[Opening Document segment section]
Chicken with Tarragon (Poulet a l'estragon) from 60 minute gourmet

  • 2 to 3 lb chicken in pieces, or legs and thighs
  • salt and pepper
  • 1 tablespoon butter or olive oil
  • 2 tablespoon finely chopped shallots, or 1 teaspoon dried onion
  • 2 teaspoon finely chopped fresh tarragon, or 1 teaspoon dried tarragon
  • 1/2 to 3/4 cup dry white wine
  • (1/4 cup water)
  1. Remove the skin from the chicken pieces, and pat dry. Sprinkle the chicken with salt and pepper.
  2. Heat the butter or olive oil in a heavy skillet or pan. add the chicken pieces and cook about 10 minutes on 1 side, till golden brown. Turn and cook about 5 minutes on the other side.
  3. Remove the chicken and set aside.
  4. Add the shallots to the skillet and saute briefly. Add the tarragon and wine, and stir to dissolve the particles that cling to the bottom of the skillet.
  5. Return the chicken to the skillet, and cover. Cook about 15 minutes at medium heat. Uncover and continue to cook at medium low heat, basting frequently, for 5 minutes, till chicken is thoroughly tender and nicely glazed.
[Closing Document segment section]
What to work on >>
Check these three statements against the chicken with tarragon recipe. For each one, reply yes if it agrees with the recipe or no if it does not, and quote the words that decide it.
1. The skin is left on the chicken pieces.
2. One teaspoon of dried tarragon can be used in place of the fresh tarragon.
3. After the chicken goes back into the skillet, it is covered and cooked for about 25 minutes at medium heat.
[Opening The data section]
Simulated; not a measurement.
{"formula": "Eu6IO12", "space_group": "R-3", "property": "orbital make-up of the electronic states", "method": {"name": "r²SCAN, with Löwdin's projections of the states", "program": "our DFT code", "known_error": "In our tests on 61 crystals, our DFT code and VASP agreed within 0.05 eV on a centre and 1 point on a share nine times in ten, but another choice of orbitals often changes a share by 10 to 60% of itself, and typically moves a centre by 0.1 eV, or by 0.3 for an early metal's d and 0.7 for a metal's p."}, "notes": ["Our DFT code projects the states on free atoms' orbitals, made orthogonal by Löwdin's method, and our own script averages over energy, so counts and shares are approximate.", "A shell's centre is the mean energy of the middle 80% of its filled states, over all its element's atoms, and its marks are the means around their 10% and 90% points. Its count includes its share of the bonds, so a formally empty shell has one too.", "What a shell has below the lowest energy that is counted, as in the 2s bands of N, O and F, is left out, so its count can be short.", "Energies are from the Fermi level, and states are counted down to −12 eV. A shell may have gaps between its marks, so its centre is a mean and needn't be a level. Weight in a distant band can pull a mark far out, and the centre too.", "Densities of states are of both spins, and are converged to about 5%, except beside narrow peaks and in dips. Those at the Fermi level are averaged over about 0.1 eV, so beside a steep edge they take in its tail.", "The rest of the states lies in shells that aren't named, such as most elements' outer s, or in no orbital, as between the atoms. Most metals' empty p shells aren't projected on, so their neighbours' counts and shares take in part of that weight.", "The d shell of Eu is wide enough to take in part of the neighbours' states, so its weight in the filled states and at the Fermi level can be too high.", "These states are calculated without spin–orbit coupling, which would split Eu 4f and I 5p.", "The remaining notes are on the crystal's structure and ground state.", "r²SCAN can make the volume of a compound of divalent Eu 5% too small. It also binds trivalent Eu too weakly, by about 0.6 eV for each Eu atom beyond its usual error, in our test against measurement.", "r²SCAN can choose the wrong magnetic order in a metal."], "caution": "The crystal's structure or ground state is in some doubt; see the notes after the results.", "structure": {"cell": {"a": 10.005, "c": 9.668}, "sites": [["Eu", "18f", 0.0423, 0.2517, 0.6455], ["I", "3a", 0, 0, 0], ["O", "18f", 0.0322, 0.227, 0.4029], ["O", "18f", 0.0435, 0.1765, 0.8921]], "relaxed_in": "r²SCAN", "starting_structure": "a guess, made by putting other elements into another crystal's structure, and relaxing or resizing it with learned potentials"}, "values": {"filled_shells": {"Eu 5d": {"electrons_per_atom": 1.1, "centre_eV": -3.72, "lower_mark_eV": -5.2, "upper_mark_eV": -2.5}, "Eu 4f": {"electrons_per_atom": 6.3, "centre_eV": -1.07, "lower_mark_eV": -2.1, "upper_mark_eV": -0.6}, "I 5p": {"electrons_per_atom": 1.5, "centre_eV": -7.84, "lower_mark_eV": -8.0, "upper_mark_eV": -7.7}, "O 2p": {"electrons_per_atom": 4.8, "centre_eV": -3.48, "lower_mark_eV": -5.7, "upper_mark_eV": -2.2}}, "states_at_the_fermi_level_per_eV_per_atom": 0.56, "mean_states_per_eV_per_atom_in_ranges_from_the_fermi_level": {"−1.5 to 0 eV": 1.05, "−0.3 to 0 eV": 0.17, "0 to 0.3 eV": 0.57, "0 to 1.5 eV": 0.2}, "shares_at_the_fermi_level_percent": {"Eu 4f": 90, "O 2p": 6, "Eu 5d": 2, "the rest": 2}, "states_at_the_fermi_level_per_eV_per_atom_of_its_element": {"Eu 5d": 0.037, "Eu 4f": 1.6, "I 5p": 0.014, "O 2p": 0.053}}, "ground_state": {"method": "r²SCAN", "program": "our DFT code", "energy_above_hull_meV_per_atom": 0, "magnetic_order": "ferromagnetic"}, "notes_on_the_results": {"notes": ["Within 1.5 eV of the Fermi level the density of states, per eV and atom and averaged over about 0.1 eV, is highest (3.76) at −0.85 eV. It stays above half of that from −0.97 to −0.73 eV. Unaveraged, it is under 0.002, as in a gap or a very light band, from about +0.48 to +1.08 eV.", "The remaining notes are on the crystal's structure and ground state.", "Its Eu has a moment of about 6 μB, which marks it as trivalent, or nearly so. The real trivalent ion has no moment in its ground state, since its orbital moment, which is left out here, cancels its spin. r²SCAN also puts its one empty majority-spin 4f level at or just above the Fermi level, which closes any real gap or makes it far too narrow.", "r²SCAN puts europium's filled 4f states too high, which often closes a gap, and then makes its magnetic order unreliable. In that functional the crystal's electrons nearly fill whole bands, so the real one may well be a semiconductor."]}, "run_times": {"this_property": ["Our DFT code, r²SCAN single point with density of states (19 atoms, 6×6×6 k-mesh, 10×10×10 k-mesh for the density of states, spin-polarised): 2.5 min on 16 vCPUs (Intel Xeon)."]}}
[Closing The data section]
Output >>
1. No: "Remove the skin from the chicken pieces"
2. Yes: "2 teaspoon finely chopped fresh tarragon, or 1 teaspoon dried tarragon"
3. No: "Return the chicken to the skillet, and cover. Cook about 15 minutes at medium heat."